About this exercise:
According to the text on drone landing below, what does FIG. 1 show?

[Text provided]

BRIEF DESCRIPTION OF THE DRAWINGS
[0023] The disclosed examples will hereinafter be described in
conjunction with the following drawing figures, wherein like
numerals denote like elements, and wherein:
[0024] FIG. 1 shows a block diagram of a drone landing system
according to an exemplary embodiment;
[0025] FIGS. 2A and 2B show illustrations of drone landings
according to aspects exemplary embodiments; and
[0026] FIG. 3 shows a drone landing method according to an aspect
of another exemplary embodiment.
DETAILED DESCRIPTION
[0027] A drone landing system and method will now be described in
detail with reference to FIGS. 1-3 of the accompanying drawings in
which like reference numerals refer to like elements
throughout.
[0028] The following disclosure will enable one skilled in the art
to practice the inventive concept. However, the exemplary
embodiments disclosed herein are merely exemplary and do not limit
the inventive concept to exemplary embodiments described herein.
Moreover, descriptions of features or aspects of each exemplary
embodiment should typically be considered as available for aspects
of other exemplary embodiments.

[/Text provided]
[Information supplied]

{"formula": "tetragonal MgSO₄ (magnesium sulfate)", "sg": "I4̄, no. 82", "xc": "DFT-r2SCAN", "nearest neighbours (S–O) [Å]": 1.47, "nearest neighbours (Mg–O) [Å]": 1.93}
{"formula": "trigonal NiKRbH₆", "sg": "P3m1, no. 156", "xc": "r2SCAN+rVV10", "nearest neighbours (Ni–H) [Å]": 1.50, "nearest neighbours (K–H) [Å]": 2.74, "nearest neighbours (Rb–H) [Å]": 2.82}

* tetragonal AlB2N2P in I-4m2: HSE06@PBE calculated VBM–CBM gap 1.91 eV
* Ba2PI in R-3m: PET-OMat-S+D3(BJ) (machine-learned potential) second-order elastic constant C44 17.66 GPa, polycrystalline Poisson's ratio ν (Hill average) 0.272, isotropic aggregate V_P 3.199 km/s, v_t (polycrystal) 1.792 km/s, Debye temperature from elastic wave velocities 174.1 K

First-principles data

ZrBi [Cmcm] by r2SCAN+rVV10 → E$_f$ -0.51 eV atom⁻¹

Calculated properties

Ge vacancy in InGeSe (R-3m) was studied in r2SCAN+rVV10 with HSE06 band edges, where its zero-phonon line for hole capture in charge state -2 equals 0.47 eV, its E_rel (h⁺ capture at q = -2) equals 0.19 eV, its avg. phonon energy (h⁺ capture at q = -2) equals 22 meV, its lower bound on the Huang–Rhys factor S for hole capture in charge state -2 equals 8.6, its classical barrier for nonradiative hole capture in charge state -2 equals 0.10 eV and its E_em (radiative h⁺ capture, initial charge -2) equals 0.28 eV.
The (103) surface of YRu2P2 (I4/mmm) (ending in Ru over P) was studied in DFT-r2SCAN, where its E_vac − E_F equals 3.97 eV.
Within DFT-r2SCAN, a random alloy of Ta3B0.5Ga1.5 (P4/mbm) is found to have an enthalpy of formation of -0.39 eV/atom.
Within DFT-HSE06, the LaY3O6(110) surface (Ia-3) (outermost layer YO, subsurface O and Y2O2, from the bulk band edges) is found to have an ionization potential (IP) of 5.75 eV.
Within r2SCAN with HSE06 band edges, a fluorine-on-oxygen antisite defect in Sr2TiO3F2 (P4/nmm) (4f site at (0.75, 0.25, 0.29), at the chemical potential limit giving the lowest defect formation energy) (remark: further charges may be stable) is found to have a defect formation energy at mid-gap of -0.74 eV.
the BaYMn2O5(101) surface (P4/mmm) (outermost layer half a layer of Ba, subsurface O) was studied in DFT-r2SCAN, where its local magnetic moment of the topmost Mn atoms equals 3.82 Bohr magnetons.
Interstitial H in HoCuS2 (Pnma) was studied in DFT-HSE06 (remark: 4f levels left out), where its (+/−) charge transition level above the VBM equals 1.57 eV and its (+/−) charge transition level below the CBM equals 1.06 eV.
Within DFT-HSE06, Mg vacancy in CaMg(AsO4)F (C2/c) is found to have a (3+/2+) charge transition level above the VBM of 0.57 eV, a (3+/2+) charge transition level below the CBM of 5.75 eV, a (2+/2−) charge transition level above the VBM of 1.71 eV and a (2+/2−) charge transition level below the CBM of 4.61 eV.
A dilute Ir solute in fct CoPt was studied in DFT-r2SCAN (remark: it replaces Pt), where its dissolution enthalpy under solute-saturated conditions equals 0.33 eV, its volume change equals -0.7 Å³ per solute atom and its impurity magnetic moment equals 0.8 Bohr magnetons.
The (001) surface of chalcopyrite ZnGeP2 (I-42d) (ending in half a plane of P over ZnGe, from the bulk band edges) was studied in DFT-HSE06, where its CBM depth below vacuum equals 3.93 eV. In the lab, ZnGeP2 (I-42d) shows an electron affinity of 3.58 eV.
Within r2SCAN with HSE06 band edges, a vacancy on the nitrogen sublattice in Li2CN2 (I4/mmm) is found to have an unpaired electron number in the q = +1 state of 0.00, an unpaired electron number in the q = 0 state of 1 and an unpaired electron number in the q = -1 state of 2.
Within DFT-r2SCAN, the YRhSn(11-21) surface (P-62m) (outermost layer RhSn, subsurface Y and, on the other side, outermost layer 2 Rh, subsurface 2 Y) is found to have an average surface energy of the two slab faces of 1.20 J m⁻² and an average isotropic surface stress (positive = tensile) of 1.6 N/m.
DFT results

Compound  Symmetry  Case  Functional  G0W0 band gap with spin-orbit coupling (r2SCAN+U starting point) [eV]  Conduction-band-edge exchange splitting ΔEex (G₀W₀/r²SCAN+U, with SOC) [eV]
orthorhombic CaCuPt₂O₆  Cmmm  start: r²SCAN+U  G0W0 from r²SCAN+U with spin-orbit coupling  1.90  0.00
At the hybrid DFT (HSE06) level, the 2p3/2 core orbital of aluminum in zincblende aluminum monophosphide (#216) shows a binding energy from the valence band top of 72.29 eV. At the DFT (r2SCAN) level, the 2p core orbital of gallium in ordered Ga₀.₅Al₁.₅O₃ (#2) (reference: gallium, in space group 64) shows a binding energy from the valence band top of 1115.75 eV, a binding energy shift of -0.65 eV, an initial state part of the shift of -3.05 eV and a screening part of the shift of 2.40 eV. According to hybrid DFT (HSE06), the 3d5/2 core orbital of tin in SnTi₃O₈ (#71) has a binding energy from the valence band top of 481.11 eV. At the DFT (r2SCAN) level, the N 1s core level of ScAlN2 (Pmc21) (reference: TiN, in space group 225) shows a binding energy from the valence band top of 394.53 eV, a binding energy shift of -2.64 eV, an initial state part of the shift of -3.63 eV and a screening part of the shift of 0.99 eV.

Calculated properties

We ran HSE06 on La2Se5 [Cmcm] and found that its computed VBM–CBM gap is 0.0 eV.
We ran r2SCAN on Ag1 Al3 Ni2 [P4/mmm] and found that its computed VBM–CBM gap is 0.0 eV.
We ran HSE06 on CoNbTe5 [Cmcm] and found that its computed VBM–CBM gap is 0.0 eV.
When Cu2 Mn1 Se4 Si1 [I-42m] is calculated with HSE06, the computed VBM–CBM gap is 2.0 eV.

[/Information supplied]

Solution to the exercise:
A block diagram of a drone landing system.